Red Wings Shift Into Playoff Mode With Just Four Games Left

With a lengthy break on the horizon, Red Wings coach Todd McLellan is tightening his rotation and treating the final pre-Olympic stretch as a crucial playoff warm-up.

With just four games left before the Olympic break, Red Wings head coach Todd McLellan is taking a playoff-style approach to the final stretch - and he’s not hiding it.

The message is clear: ride the core, push the pace, and empty the tank. With nearly three weeks of rest waiting on the other side of this mini-sprint, McLellan is leaning hard on his top players, knowing they’ll have time to recharge soon enough.

“We can run the engine dry for 20 players, 20 of the 23 players,” McLellan said. “And I think pushing them to the limit is a good thing for us right now.”

That mindset was on full display in Tuesday night’s 3-1 loss to the Kings. As the game wore on, McLellan tightened his rotation - especially on the blue line.

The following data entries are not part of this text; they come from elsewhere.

{"compound": "InPS₃Se", "space_group": "P1", "system": "electron carriers", "method": "r²SCAN with spin–orbit coupling", "maximum PF/τ at room temperature with a Seebeck coefficient of at least 100 μV/K in magnitude [×10¹⁰ W/(m K² s)]": 8.0}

DFT results

amorphous InGaZnO4 cooled from the melt at 270 K/ps, Zn atom (bonded to 4 O; 3.74 Å from the defect) at an O vacancy (charge +2; the missing O was bonded to 1 In and 2 Zn; nearest metals Zn at 1.9 Å, Zn at 2.3 Å, In at 2.4 Å, Zn at 3.3 Å and In at 3.3 Å) by r²SCAN (remark: such values missed their lab check; a learned potential made the glass) => ⁶⁷Zn quadrupole coupling constant (C_Q) -21.2 MHz, quadrupolar asymmetry parameter ηQ 0.56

HSE06 hybrid DFT gives PdNa2C2 (P-3m1, no. 164) a total magnetic moment per atom of 0.00 Bohr magnetons per atom.

r2SCAN+rVV10 gives GaSCl (Pca2_1, no. 29) a total magnetic moment per atom of 0.00 Bohr magnetons per atom.

r2SCAN+U gives ZnMnGeO4 (Pnma) a total magnetic moment per atom of 0.00 Bohr magnetons per atom.

r2SCAN meta-GGA predicts that LiKO (Cmce, no. 64) has a total magnetic moment per atom of 0.00 Bohr magnetons per atom.

r2SCAN+rVV10 predicts that Sn12SrNa10 (I-43m, no. 217) has a total magnetic moment per atom of 0.00 Bohr magnetons per atom.

r2SCANh predicts that chalcopyrite AlCuTe2 has a total magnetic moment per atom of 0.00 Bohr magnetons per atom.

r2SCAN meta-GGA predicts that AlMnRu2 (Fm-3m, no. 225) has a total magnetic moment per atom of 0.00 Bohr magnetons per atom.

HSE06+D3 predicts that InZnAsTe (R3m, no. 160) has a total magnetic moment per atom of 0.00 Bohr magnetons per atom.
r²SCAN predicts that P_Se (2-fold site) in ordered Ba1.5Sr0.5H3NSe6 [P-6] (substituted fraction x = 1/12) has a substitutional energy of 0.62 eV.

GGA-PBE predicts that Nb_Mo in ordered W0.5Mo0.5O3 [P4cc] (substituted fraction x = 1/4) has a substitutional energy of -0.74 eV.

GGA-PBE predicts that Ga_Al (11-fold site) in delta-Al3Ni2 (substituted fraction x = 1/18) has a substitutional energy of 0.31 eV.

PET-OMat-S (machine-learned potential) predicts that Si_Sn in chalcopyrite BeSnAs2 (substituted fraction x = 1/8) has a substitutional energy of 0.09 eV.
## monoclinic Nb3WO8 [#10], at 10 GPa
DFT-PBE results
volume: 11.4 Å³ per atom

## γ-TiCu, -3% uniaxial strain along [001]
PET-OMAD-S (machine-learned potential) results
volume: 13.7 Å³ per atom
experimental value: unstrained TiCu (P4/nmm): volume = 14.22 Å³/atom (diffraction)

## orthorhombic Hf2TiN3 [#71], -1.5% biaxial strain in the (010) plane
DFT-PBEsol results
volume: 10.5 Å³ per atom

## orthorhombic BaMnPbBi [#44]
PET-OMat-S (machine-learned potential) results
remark: doubtful: it relaxed to a cell whose proportions differ from the given one's by over 8%
volume: 33.4 Å³ per atom

## cubic MgCdCo4O8 [#216]
CHGNet 0.3.0 (machine-learned potential) results
volume: 10.4 Å³ per atom

## orthorhombic Ta3Nb5N8 [#44], -2.4% uniaxial strain along [001]
DFT-PBE results
volume: 10.6 Å³ per atom

## trigonal WMoN2 [#156]
PET-MAD-S 1.6 (machine-learned potential) results
volume: 11.8 Å³ per atom

## rutile-type RuO2
DFT-PBEsol results
volume: 10.3 Å³ per atom
experimental value: volume = 10.46 Å³/atom (diffraction)

## orthorhombic Co3NiSi8 [#65], +1.6% biaxial strain in the (001) plane
GFN1-xTB (tight binding) results
volume: 14.1 Å³ per atom

## hexagonal SbB7P8 [#187]
GFN1-xTB (tight binding) results
volume: 16.5 Å³ per atom

## Ge5Si3 [Cm]
GFN1-xTB (tight binding) results
volume: 23.4 Å³ per atom

## tetragonal Nb5Si3 [#140]
PET-OMAD-S (machine-learned potential) results
volume: 15.8 Å³ per atom
experimental value: volume = 16.03 Å³/atom (diffraction)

For much of the latter half of the second period, Detroit essentially rolled with four defensemen. Travis Hamonic didn’t see the ice in the final 7:20 of the period, and Axel Sandin-Pellikka was limited to a brief three-second shift on a power play during the last 6:34.

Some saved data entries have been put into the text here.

{"compound": "RhNb₂", "space_group": "I4/mcm, tetragonal", "method": "BEEF-vdW", "theoretical band gap [eV]": 0.0}
{"compound": "ordered Sr₀.₅Ca₀.₅ZrN₂", "space_group": "P4mm, tetragonal", "system": "in the SrCaTi₂N₄ lattice", "method": "r2SCAN meta-GGA", "lowest optical phonon at the zone centre (negative if imaginary) [cm⁻¹]": 27.64}
{"compound": "SnPb₅Se₃Te₃", "space_group": "P3m1, trigonal", "method": "r2SCAN meta-GGA", "lowest optical phonon at the zone centre (negative if imaginary) [cm⁻¹]": -39.75}
{"compound": "CrCu₂S₄", "space_group": "I-42m, tetragonal", "method": "rVV10", "volume [Å³/atom]": 20}
{"compound": "ordered CuIn₀.₅Ga₀.₅TeSe", "space_group": "Fmm2, orthorhombic", "method": "r2SCAN meta-GGA", "density [g/cm³]": 5.809, "mean distance to the nearest neighbour [Å]": 2.501, "lattice constant a [Å]": 8.341, "lattice constant b [Å]": 8.448, "lattice constant c [Å]": 11.76, "mean distance from the Te site to its 4 nearest neighbours [Å]": 2.632}
{"compound": "Sn₃AlTa₂", "space_group": "Fmm2, orthorhombic", "method": "vdW-DF-cx", "remark": "doubtful: it includes the strain energy of another functional's geometry", "energy of mixing from TaSn2 and TaAl2 in the I4/mcm structure [meV/atom]": 48.13}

This isn’t about punishing players. It’s about maximizing the moment - squeezing every drop out of the team’s top contributors while they still can. And with matchups against the Capitals, a home-and-home with the Avalanche, and a road tilt against Utah coming up, expect more of the same.

McLellan’s game management will likely continue to reflect this urgency. That could mean heavier faceoff usage for lines centered by Andrew Copp and Dylan Larkin, especially in back-to-back situations where a coach might normally spread minutes more conservatively.

“We can probably start out Copp’s line or Larkin’s line a little bit more faceoff-wise back to back, maybe one after another more than I have in the past,” McLellan noted. “So we can do that, and we likely will.”

After the game in Utah, the Red Wings won’t hit the ice again until February 26, when they visit Ottawa. That’s 22 days off - a rare midseason break that gives McLellan the freedom to coach these next four games like they’re must-wins in April.

And while the standings may not say “playoffs” just yet, the intensity certainly will.